Interior Secretary Cecil Andrus formally approved the new unit recently. Assistant Secretary for Indian Affairs Forrest Gerard said that the establishment of the new Training/Technical Assistance Center is part of an overall management improvement effort for the Bureau. "The implementation of the Indian self-determination policy has resulted in increased program responsibility and authority at the local reservation level," Gerard said adding: "Consequently, the need for technical assistance and training has greatly increased at this level, also. The new office at Brigham City will be responsive to this need.''
The Office of Technical Assistance and Training at Brigham City will be part of the BIA's central office organization. It will serve more than 280 Indian tribes, 218 Alaska villages, 13 Alaska Native regional corporations, 82 BIA agencies and 12 BIA area offices. It will provide training, research assistance, needs assessment, evaluation and technical assistance services to Native Americans and BIA staff.
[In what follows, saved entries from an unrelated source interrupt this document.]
ML-r2SCAN with HSE06's shift predicts that amorphous Ti0.63Nb0.19Hf0.18Ox (remark: a learned potential made the glass; this method failed a lab check) has a predicted E_Tauc of 4.1 eV. ML-r2SCAN with HSE06's shift gives amorphous La0.62Ba0.38Ox (remark: a learned potential made the glass; this method failed a lab check) a predicted E_Tauc of 4.3 eV. ML-r2SCAN with HSE06's shift gives amorphous Al0.55Si0.41Ti0.04Ox (remark: a learned potential made the glass; this method failed a lab check) a predicted E_Tauc of 4.6 eV. ML-r2SCAN with HSE06's shift predicts that amorphous Zr0.62Ba0.22Nb0.16Ox (remark: a learned potential made the glass; this method failed a lab check) has a predicted E_Tauc of 4.8 eV. ML-r2SCAN with HSE06's shift predicts that amorphous B78Y22 oxide (remark: a learned potential made the glass; this method failed a lab check) has a predicted E_Tauc of 6.9 eV. ML-r2SCAN with HSE06's shift predicts that amorphous W0.49Mg0.29Si0.12K0.1Ox (remark: a learned potential made the glass; this method failed a lab check) has a predicted E_Tauc of 4.5 eV. ML-r2SCAN with HSE06's shift predicts that amorphous aluminum lanthanum yttrium oxynitride (Al0.87La0.07Y0.06O1.147N0.235) (remark: a learned potential made the glass; this method failed a lab check) has a predicted E_Tauc of 5.2 eV. ML-r2SCAN with HSE06's shift predicts that amorphous Hf88Ta6Si6 oxide (remark: a learned potential made the glass; this method failed a lab check) has a predicted E_Tauc of 5.3 eV. ML-r2SCAN with HSE06's shift predicts that amorphous Sb21As7Ge4Te68 (remark: a learned potential made the glass; this method failed a lab check) has a predicted E_Tauc of 0.6 eV. ML-r2SCAN with HSE06's shift gives amorphous zirconium titanium oxide (Ti/(Zr+Ti) = 0.07) (remark: a learned potential made the glass; this method failed a lab check) a predicted E_Tauc of 4.7 eV. ML-r2SCAN with HSE06's shift predicts that amorphous Si78B22 oxynitride with 47% N (remark: a learned potential made the glass; this method failed a lab check) has a predicted E_Tauc of 5.1 eV. ML-r2SCAN with HSE06's shift gives amorphous Bi0.45Ta0.45Ge0.1Ox (remark: a learned potential made the glass; this method failed a lab check) a predicted E_Tauc of 4.1 eV. ML-r2SCAN with HSE06's shift predicts that amorphous La0.6Sc0.16Al0.16Zr0.08Ox (remark: a learned potential made the glass; this method failed a lab check) has a predicted E_Tauc of 5.3 eV. ML-r2SCAN with HSE06's shift gives amorphous In0.37Te0.37S0.26 (remark: a learned potential made the glass; this method failed a lab check) a predicted E_Tauc of 1.0 eV. ML-r2SCAN with HSE06's shift predicts that amorphous Y0.7Zr0.15Nb0.15Ox (remark: a learned potential made the glass; this method failed a lab check) has a predicted E_Tauc of 4.6 eV. ML-r2SCAN with HSE06's shift predicts that amorphous Y0.78P0.15Na0.07Ox (remark: a learned potential made the glass; this method failed a lab check) has a predicted E_Tauc of 5.5 eV. ML-r2SCAN with HSE06's shift predicts that amorphous tin tantalum oxynitride (Sn0.52Ta0.48O1.051N0.793) (remark: a learned potential made the glass; this method failed a lab check) has a predicted E_Tauc of 2.8 eV. ML-r2SCAN with HSE06's shift gives amorphous Zr54Si21Ta16Co9 oxide (remark: a learned potential made the glass; this method failed a lab check) a predicted E_Tauc of 4.9 eV. ML-r2SCAN with HSE06's shift predicts that amorphous Se70B12Al9Zr9 oxide (remark: a learned potential made the glass; this method failed a lab check) has a predicted E_Tauc of 4.6 eV. ML-r2SCAN with HSE06's shift predicts that amorphous Te0.48Ge0.26Si0.17S0.09 (remark: a learned potential made the glass; this method failed a lab check) has a predicted E_Tauc of 0.8 eV. ML-r2SCAN with HSE06's shift gives amorphous Se0.68Si0.21S0.11 (remark: a learned potential made the glass; this method failed a lab check) a predicted E_Tauc of 1.9 eV. ML-r2SCAN with HSE06's shift gives amorphous silicon niobium oxynitride (Si0.89Nb0.11O1.394N0.44) (remark: a learned potential made the glass; this method failed a lab check) a predicted E_Tauc of 3.9 eV. ML-r2SCAN with HSE06's shift gives amorphous scandium hafnium oxynitride (Sc0.57Hf0.43O1.063N0.434) (remark: a learned potential made the glass; this method failed a lab check) a predicted E_Tauc of 3.7 eV. ML-r2SCAN with HSE06's shift predicts that amorphous Ba0.42Ge0.29Se0.29 (remark: a learned potential made the glass; this method failed a lab check) has a predicted E_Tauc of 1.8 eV.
Learned estimates of DFT results for possibly hypothetical materials

formula; symmetry; system; method; result
CdBeAl2; P4/mmm; (111) surface; ML-DFT-r2SCAN; electron work function 4.15 eV
RaAlF5; I-43m; -; ML-DFT-r2SCAN; m_h* 9.6 m0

ML estimates for real and hypothetical materials (not first-principles results).

Crystal & Symmetry & System & Method & Work function [eV] \\
\hline
tetragonal Al3AgPd2 & P4/mmm & (111)-oriented surface & ML-r²SCAN & 4.51 \\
Estimates, from a fitted model

Columns: ML-estimated Debye temperature [K]; ML-estimated enthalpy of formation ΔH_f [eV/at.]
Fe1.3Al0.6O0.015Ga0.085 (Pm-3m), 460, -0.23
TaFeP, 460, -0.79
NiTiF6, 400, -3.06
Al0.9Mg0.03Zn0.063Mn0.007, 440, -0.06
B8Fe3N7, 830, -0.73
ErPdGe, 270, -1.02
SmSiB2Pt2 (I4/mmm), 340, -0.77
K12Al4O13, 360, -2.33
Ni0.38O0.62Te2, 180, -0.37
Ti3FeS6, 420, -1.36
YbCu4Co, 290, -0.14
SrSb2, 200, -0.70
EuSbRh (P-62m), 200, -0.94
Eu2Mn3Al4Ge7, 320, -0.43
Li(MnPb)6 (P6/mmm), 200, 0.04
K7Mo3PS15, 200, -1.01
Bi2Ir3.5S1.7O0.3 (C2/m), 180, -0.23
LuIr4N, 280, -0.52
Ho(Sb3Ag)4, 200, -0.14
CaCu2Pd2C, 260, -0.20
Ti6ZnCo5, 410, -0.36
Yb2B2Mg (C2/c), 290, -0.35
HfNi3B2, 490, -0.56
Cr0.6Fe1.4As (P-62m), 340, -0.20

Gerard has stressed the need for basic, systematic changes in the BIA management approach to be responsive to Indian tribal needs under a policy OL self-determination.
On December l, 1978, he appointed John Artichoker, then the Bureau's Phoenix Area Director, to head a task force to plan needed improvements in the training and technical assistance services.
The BIA now has a small training group and an Indian police academy at Brigham City. These units, together with a planning support group from
Billings, Montana and some units of the Indian Education Resources Center, headquartered at Albuquerque, New Mexico, will be consolidated in the first phase of the plan being implemented.
Gerard said he expects the unit to be operational this fall.